The general principle in law is that where there is wrong, there should be a remedy. This also goes to breach of contractual duties of a bank to its customers, as there is usually a remedy at law for the breach of contract by one party. The most common form of remedy is banker-customer relation is damages although the court will also occasionally grant an order of recovery, specific performance and injunction in deserving cases.
The following are remedies available to a bank customer in Nigeria:
- Damages: This is a monetary compensation which is obtainable in a civil matter. The purpose of damages was stated by Parke B in ROBINSON v. HARMAN (1848) 1 Ex Rep 850, 154 ER 363, as follows: “The rule of the common law is that where a party sustains a loss by reason of a breach of contract, he is so far as money can do it, to be placed in the same situation with respect to damages, as if the contract has been performed”. In UBN PLC v. CHIMAEZE (2014) LPELR-22699(SC) (Pp 40-41 Paras F-A), the court held that by dishonouring the respondent customer’s cheque when his account was in credit to accommodate the amount on the cheque, that the appellant bank breached the fiduciary relationship between them, to which the customer was entitled to compensation by way of damage. Also, in FBN v. PAUL (2022) LPELR-57591(CA) (Pp 43-44 Paras D-E), where the respondent’s account with the appellant bank was debited with an illegal withdrawal in the sum of N3,000,000 which he was only informed upon his enquiry and he was assured by the appellant that the money would be returned to his account at the end of the month. The respondent noticed a foul play at the end of the month when the money was not returned, commenced an action before the court for the return of his money illegally withdrawn without his authorization. The court held that the respondent was entitled to the award of damages claimed by him against the appellant, including exemplary damages as was awarded to him by the trial court.

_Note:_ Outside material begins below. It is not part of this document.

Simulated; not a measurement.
{"formula": "BaAgP3O9", "space_group": "P2_12_12_1", "property": "vacancy", "of": {"defect": "Ba vacancy", "charge": 0}, "method": {"name": "r²SCAN supercell, relaxed in a fixed cell", "program": "dft", "known_error": "In 25 pure metals the vacancy's energy was 0.3 eV from the measured one on average and up to 1.1 eV off, and five vacancies other than O's in compounds with a gap were 0.2 to 1.1 eV too low; no alloy or metallic compound was checked, and of magnetic compounds only two oxides, whose O vacancies were 0.3 and 0.9 eV too high."}, "notes": ["It is in a supercell of 112 atoms that repeats every 11.8 Å.", "In the compound the chemical potential of Ba is at most its element's, and wherever it is lower, the vacancy costs less by as much.", "Only the neutral defect was calculated, though in a crystal with a gap a charged one may cost less.", "The remaining notes are on the crystal's structure and ground state.", "r²SCAN puts Cu's and Ag's filled d levels too high, so such a compound's gap is typically 0.8 to 1.5 eV too narrow, and can close."], "caution": "Some of these results are doubtful; see the notes after them.", "structure": {"cell": {"a": 5.91, "b": 11.113, "c": 12.358}, "sites": [["Ag", "4a", 0.1029, 0.0166, 0.3665], ["Ba", "4a", 0.0958, 0.3904, 0.4187], ["P", "4a", 0.0896, 0.2956, 0.6854], ["P", "4a", 0.1055, 0.6537, 0.6432], ["P", "4a", 0.1113, 0.9138, 0.6317], ["O", "4a", -0.0075, 0.0627, 0.9308], ["O", "4a", 0.0139, 1.001, 0.5526], ["O", "4a", 0.0837, 0.1797, 0.763], ["O", "4a", 0.0766, 0.4021, 0.7732], ["O", "4a", 0.1062, 0.7815, 0.5806], ["O", "4a", 0.1154, 0.7979, 0.886], ["O", "4a", 0.1633, 0.0587, 0.1796], ["O", "4a", 0.1733, 0.3673, 0.1978], ["O", "4a", 0.1886, 0.6994, 0.1287]], "relaxed_in": "r²SCAN", "starting_structure": "a measured one from the Crystallography Open Database"}, "values": {"formation_energy_with_its_atom_put_in_its_element_eV": 9.63, "the_same_with_no_atom_moved_eV": 10.49, "element_as": "bcc Ba (space group Im-3m)", "change_of_net_moment_muB": null}, "ground_state": {"method": "r²SCAN", "program": "dft", "energy_above_hull_meV_per_atom": 0, "magnetic_order": "none"}, "notes_on_the_results": {"notes": ["In the unrelaxed cell, electrons or holes crowd the bands, for which our own rough estimate has taken 0.96 eV off. Without such corrections, relaxing gains 1.20 eV.", "Relaxing moves the nearest atoms: 8 O by between 0.02 Å inwards and 0.36 Å outwards. The distances that shorten by 0.4 Å or more, to under 3.6 Å, are 1 Ba–O from 3.66 to 3.22 Å and 1 O–O from 3.93 to 3.53 Å.", "It has no moment. A state with 2.0 μB lies 0.21 eV lower in this cell. It was set aside, since it lies higher once each has its estimated correction for band filling. That estimate is rough for such a vacancy, so its moment is unsure. The crystal's gap in r²SCAN is 3.73 eV, and the vacancy leaves 2.0 holes in the valence band or near it. Electrons or holes crowd the band of so small a cell, and an estimate of that, 0.63 eV, has been taken off the energy. Even so, the vacancy's energy can lie 0.5 eV from a lone one's.", "Many real oxides, nitrides and halides trap a hole on one or two anions beside a cation's vacancy, and a functional without exact exchange tends to spread it. So such a vacancy's empty levels may lie much deeper in the gap, and nothing here shows that it is a shallow acceptor.", "A learned potential (PET-OMat) gave DFT its first guess, and found no other low minimum by pushing the atoms around this vacancy. From the undistorted crystal, DFT reached the same energy. Four further starting structures for DFT had a new bond between two of the vacancy's anions. Those gave no clearly lower form."]}, "run_times": {"this_property": ["The learned potential PET-OMat, relaxations of a supercell with a vacancy (111 atoms, 1 defect position): 3.2 min on 16 vCPUs (Intel Xeon).", "r²SCAN relaxation in a fixed cell, 13 runs (6 k-points): from 66 s (112 atoms, 7 steps) to 2.9 min (111 atoms, spin-polarised, 7 steps) on 16 vCPUs, summing to 24 min.", "r²SCAN single point, 15 runs: from 33 s (56 atoms, 54 k-points) to 2.2 min (111 atoms, 3×3×3 k-mesh) on 16 vCPUs, summing to 17 min.", "r²SCAN single point (56 atoms, 12 k-points): 37 s on 4 vCPUs (Intel Xeon).", "Together these used 12 vCPU-hours.", "Its runs, timed or not, include those on the perfect crystal, but not any shared ones behind its element's energy."]}}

- Recovery: This is the act of getting back, or vindication of a right or property by judgment or decree: especially the obtaining of damages or amount awarded by a court. In GTB v. OYEWOLE (2013) LPELR-22166(CA), where respondent claimed restoration of the amount of N960,000.00 for four cheques from his cheque book which were paid out to four different people, and the 1st respondent denied authorizing any payments and alleges connivances between the appellant and the beneficiaries of the cheques to steal the said sum of money. The trial court directed the bank to return the amount to the customer. The bank appealed, the court dismissed the appeal of the appellant bank and upheld the decision of the lower.
- Injunction: This is an order of the court directing a party to do or to refrain from doing a particular thing. There are different types of injunction. For instance, A Mareva injunction operates to stop a defendant against whom a claimant has a good arguable claim from disposing of or dissipating his assets pending the determination of the case or pending payment to the claimant. See Haladu v. Access Bank Plc. (2021) 13 NWLR (Pt. 1794) 434. Please note that in BassMatt. Ent. (Nig.) Ltd. v. Keystone Bank Ltd. (2015) 1 NWLR (Pt. 1441) 609, the court held that a mandatory injunction may be granted even though the act sought to be restrained had been completed before the action was begun. The law recognizes a reversal of a completed act by interlocutory injunction; if the process by which it is sought makes it feasible such an injunction may be granted in a deserving case.
What court has jurisdiction to entertain disputes arising as between a bank and its customer?
The High Court of a State where the dispute arises or a High Court of the Federal Capital Territory Abuja if the dispute arises from Abuja. See the decision of the Supreme Court in NDIC v. Okem Enterprise Ltd, (2004) 4SC(Pt.11) 77.